Multi-Tenant Isolation in Shared Clusters

LESSON

Database Engine Internals and Implementation

045 30 min advanced

Day 446: Multi-Tenant Isolation in Shared Clusters

The core idea: In a shared database cluster, "tenant" has to be a real internal scheduling and accounting unit, not just an authentication label. Separate schemas protect names, but tenant-aware keyspaces, queues, memory budgets, and maintenance limits are what stop one customer's workload from silently spending another customer's latency budget.

Today's "Aha!" Moment

In 044.md, Harbor Point taught its shared SQL cluster to treat trader commits, desk reports, and overnight backfills as different workload classes. That improved life inside one organization. The next step is harsher: Harbor Point now offers the same reservations engine to three municipal-bond dealers, NorthPier, CedarHarbor, and BeaconStreet, on one physical cluster. At 09:31, NorthPier is submitting latency-sensitive reservation commits while CedarHarbor launches a historical reconciliation scan and BeaconStreet starts importing a month of corrections. If the engine only separates tenants at login time, the cluster is still effectively one shared pool once CPU, memory grants, WAL bandwidth, cache residency, and compaction workers come under pressure.

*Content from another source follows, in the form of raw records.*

Relaxed structures: HfZrS3Te

In HfZrS3Te, every Hf atom was replaced by V or Nb. Each began in the structure of HfZrS3Te, and the atoms and the lattice relaxed within its symmetry.

HfZrS3Te (P3m1), relaxed in rVV10:
{"group": "P3m1", "cell": {"a": 3.756, "c": 12.214}, "sites": [["Hf", "1b", "1/3", "2/3", 0.5251], ["S", "1a", 0, 0, 0.8739], ["S", "1c", "2/3", "1/3", 0.1101], ["S", "1c", "2/3", "1/3", 0.634], ["Te", "1a", 0, 0, 0.3651], ["Zr", "1b", "1/3", "2/3", 0.9917]]}

VZrS3Te (P3m1), spin-polarized, relaxed in rVV10:
{"group": "P3m1", "cell": {"a": 3.622, "c": 12.078}, "sites": [["S", "1a", 0, 0, 0.8647], ["S", "1c", "2/3", "1/3", 0.1134], ["S", "1c", "2/3", "1/3", 0.6249], ["Te", "1a", 0, 0, 0.3766], ["V", "1b", "1/3", "2/3", 0.5318], ["Zr", "1b", "1/3", "2/3", 0.9886]]}

VZrS3Te (P3m1), spin-polarized, relaxed in r2SCAN+D3(BJ):
{"group": "P3m1", "cell": {"a": 3.593, "c": 12.082}, "sites": [["S", "1a", 0, 0, 0.8664], ["S", "1c", "2/3", "1/3", 0.1111], ["S", "1c", "2/3", "1/3", 0.6238], ["Te", "1a", 0, 0, 0.3785], ["V", "1b", "1/3", "2/3", 0.5319], ["Zr", "1b", "1/3", "2/3", 0.9883]]}

VZrS3Te (P3m1), spin-polarized, relaxed in HSE06+D3(BJ):
{"group": "P3m1", "cell": {"a": 3.526, "c": 11.853}, "sites": [["S", "1a", 0, 0, 0.8629], ["S", "1c", "2/3", "1/3", 0.1143], ["S", "1c", "2/3", "1/3", 0.6309], ["Te", "1a", 0, 0, 0.3686], ["V", "1b", "1/3", "2/3", 0.5354], ["Zr", "1b", "1/3", "2/3", 0.9878]]}

NbZrS3Te (P3m1), relaxed in rVV10:
{"group": "P3m1", "cell": {"a": 3.635, "c": 12.276}, "sites": [["Nb", "1b", "1/3", "2/3", 0.5244], ["S", "1a", 0, 0, 0.8691], ["S", "1c", "2/3", "1/3", 0.1133], ["S", "1c", "2/3", "1/3", 0.6368], ["Te", "1a", 0, 0, 0.3659], ["Zr", "1b", "1/3", "2/3", 0.9904]]}

NbZrS3Te (P3m1), relaxed in r2SCAN+D3(BJ):
{"group": "P3m1", "cell": {"a": 3.595, "c": 12.249}, "sites": [["Nb", "1b", "1/3", "2/3", 0.5238], ["S", "1a", 0, 0, 0.8701], ["S", "1c", "2/3", "1/3", 0.1121], ["S", "1c", "2/3", "1/3", 0.6352], ["Te", "1a", 0, 0, 0.3684], ["Zr", "1b", "1/3", "2/3", 0.9904]]}

NbZrS3Te (P3m1), relaxed in HSE06+D3(BJ):
{"group": "P3m1", "cell": {"a": 3.522, "c": 11.775}, "sites": [["Nb", "1b", "1/3", "2/3", 0.5227], ["S", "1a", 0, 0, 0.8652], ["S", "1c", "2/3", "1/3", 0.1195], ["S", "1c", "2/3", "1/3", 0.6399], ["Te", "1a", 0, 0, 0.3612], ["Zr", "1b", "1/3", "2/3", 0.9915]]}

VZrS3Te (P3m1), held on the lattice of HfZrS3Te, spin-polarized, relaxed in rVV10:
{"group": "P3m1", "cell": {"a": 3.756, "c": 12.216}, "sites": [["S", "1a", 0, 0, 0.8706], ["S", "1c", "2/3", "1/3", 0.1066], ["S", "1c", "2/3", "1/3", 0.6174], ["Te", "1a", 0, 0, 0.3825], ["V", "1b", "1/3", "2/3", 0.5346], ["Zr", "1b", "1/3", "2/3", 0.9883]]}

VZrS3Te (P3m1), held on the lattice of HfZrS3Te, spin-polarized, relaxed in r2SCAN+D3(BJ):
{"group": "P3m1", "cell": {"a": 3.725, "c": 12.232}, "sites": [["S", "1a", 0, 0, 0.872], ["S", "1c", "2/3", "1/3", 0.1043], ["S", "1c", "2/3", "1/3", 0.6167], ["Te", "1a", 0, 0, 0.3848], ["V", "1b", "1/3", "2/3", 0.5344], ["Zr", "1b", "1/3", "2/3", 0.9878]]}

VZrS3Te (P3m1), held on the lattice of HfZrS3Te, spin-polarized, relaxed in HSE06+D3(BJ):
{"group": "P3m1", "cell": {"a": 3.674, "c": 11.766}, "sites": [["S", "1a", 0, 0, 0.8675], ["S", "1c", "2/3", "1/3", 0.1096], ["S", "1c", "2/3", "1/3", 0.6255], ["Te", "1a", 0, 0, 0.372], ["V", "1b", "1/3", "2/3", 0.5377], ["Zr", "1b", "1/3", "2/3", 0.9878]]}
Relaxed point defects in YScSe2 (R3m)

Each is one defect in a periodic cell, named by the atoms that it adds and removes. Nearby atoms may have rearranged, and its site needn't be the most stable one. Unless it was free, the lattice is the bulk crystal's, which may come from another functional.

One Se vacancy (Sc12Se23Y12), relaxed in r2SCAN+rVV10:
47
Lattice="-7.7236 2.2296 -6.8283 -1.9309 -7.8037 -6.8283 7.7236 4.4592 27.3131" pbc="T T T"
Se -5.815 -3.358 -4.88
Sc -3.881 -4.469 -3.218
Sc -5.811 -1.126 -3.218
Se -1.928 -5.575 -1.771
Se -3.865 -2.231 -1.77
Se -5.793 1.118 -1.771
Y -1.927 -3.349 0.002
Y -3.863 0.006 0.002
Se -3.863 -2.23 1.918
Se -0.007 -2.226 1.913
Se -1.931 1.107 1.913
Sc -1.93 -3.357 3.602
Sc -3.873 0.007 3.602
Sc -0.003 -0.002 3.609
Se -0.019 -4.465 5.069
Se -1.937 -1.119 5.063
Se -3.876 2.216 5.069
Y 0.003 -2.237 6.839
Y -1.935 1.121 6.839
Y 1.935 1.117 6.843
Se -1.909 -1.102 8.757
Se 1.908 -1.1 8.763
Se 0.001 2.203 8.763
Sc -0.001 -2.138 10.498
Sc -1.852 1.068 10.498
Sc 1.861 1.074 10.495
Se 1.933 -3.325 11.891
Se -1.913 3.337 11.891
Y -1.878 -1.084 13.644
Y 1.888 -1.086 13.657
Y 0.004 2.178 13.657
Y 3.841 2.218 13.67
Se 0.001 0.001 15.579
Se 3.884 -0.018 15.603
Se 1.927 3.373 15.603
Sc 1.944 -1.118 17.258
Sc 0.004 2.242 17.258
Sc 3.875 2.237 17.269
Se 3.872 -2.239 18.721
Se 1.937 1.118 18.719
Se -0.003 4.473 18.721
Y 3.875 -0.004 20.492
Y 5.782 3.338 20.489
Y 1.933 3.358 20.492
Se 5.8 1.115 22.406
Se 3.866 4.465 22.406
Sc 5.808 3.353 24.085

That is the key realization for multi-tenant isolation. It is not mainly about whether SELECT * FROM reservations resolves to the right schema. It is about whether tenant identity survives all the way down the engine so the system can answer questions like "whose memory grant is this?", "which tenant should absorb this compaction debt?", and "which requests may borrow idle capacity without endangering another tenant's commit SLO?" A shared cluster with weak answers to those questions is just a noisy-neighbor machine wearing a nicer catalog.

This corrects a common misconception. Multi-tenancy is often described as if row filters, separate databases, or API keys solve the hard part. They solve visibility. They do not solve interference. Harbor Point's problem is not merely keeping CedarHarbor from reading NorthPier data. It is preventing CedarHarbor's perfectly legal workload from turning NorthPier's reservation commits into a timeout incident.

Why This Matters

Harbor Point wants the economics of a shared cluster for a good reason. Three tenants with different time-of-day demand curves fit more efficiently on one fleet than on three mostly idle fleets. Shared replicas simplify upgrades, capacity planning, and disaster recovery. The product promise is appealing: each dealer gets its own logical database, but Harbor Point operates one engine.

The danger is that shared economics can collapse into shared pain. Suppose NorthPier pays for a 15 ms p99 commit SLO on its booking path, CedarHarbor runs a large end-of-day correction job, and BeaconStreet is experimenting with broad ad hoc analytics. If all three ultimately compete in one undifferentiated set of run queues, memory grants, buffer pages, and maintenance workers, then Harbor Point has not built tenant isolation. It has only hidden the shared cluster behind per-tenant credentials.

Good multi-tenant isolation changes the shape of failure. A burst from one tenant may still be slowed, queued, or rejected, but it does so against that tenant's own entitlement and burst policy rather than by unexpectedly degrading everyone else's. That makes SLOs, pricing tiers, and operational debugging line up with the engine's actual mechanics. It also prepares the ground for the next lesson: once the system can isolate tenants during ordinary traffic, it still has to preserve that isolation during heavy maintenance such as online reindexing.

Learning Objectives

By the end of this session, you will be able to:

  1. Explain why visibility isolation is not enough in a shared database cluster - Distinguish catalog separation from the deeper resource and maintenance controls that protect tenant SLOs.
  2. Trace how tenant identity propagates through the engine - Follow a request from authentication to key routing, admission control, execution, and background maintenance accounting.
  3. Evaluate multi-tenant isolation trade-offs in production - Compare hard reservations, burst borrowing, and tenant-aware maintenance policies for a cluster serving multiple customers at once.

Core Concepts Explained

Concept 1: Tenant identity has to survive from SQL session down to keys, locks, and background state

At Harbor Point, each dealer has a reservations table, an issuer_limits table, and its own reporting queries. A beginner-friendly design would stop at catalog isolation: authenticate the session, attach it to the right database, and prevent direct reads across tenant boundaries. That is necessary, but it is not the full engine design. The cluster still needs to know, internally, which tenant owns each piece of state it is touching.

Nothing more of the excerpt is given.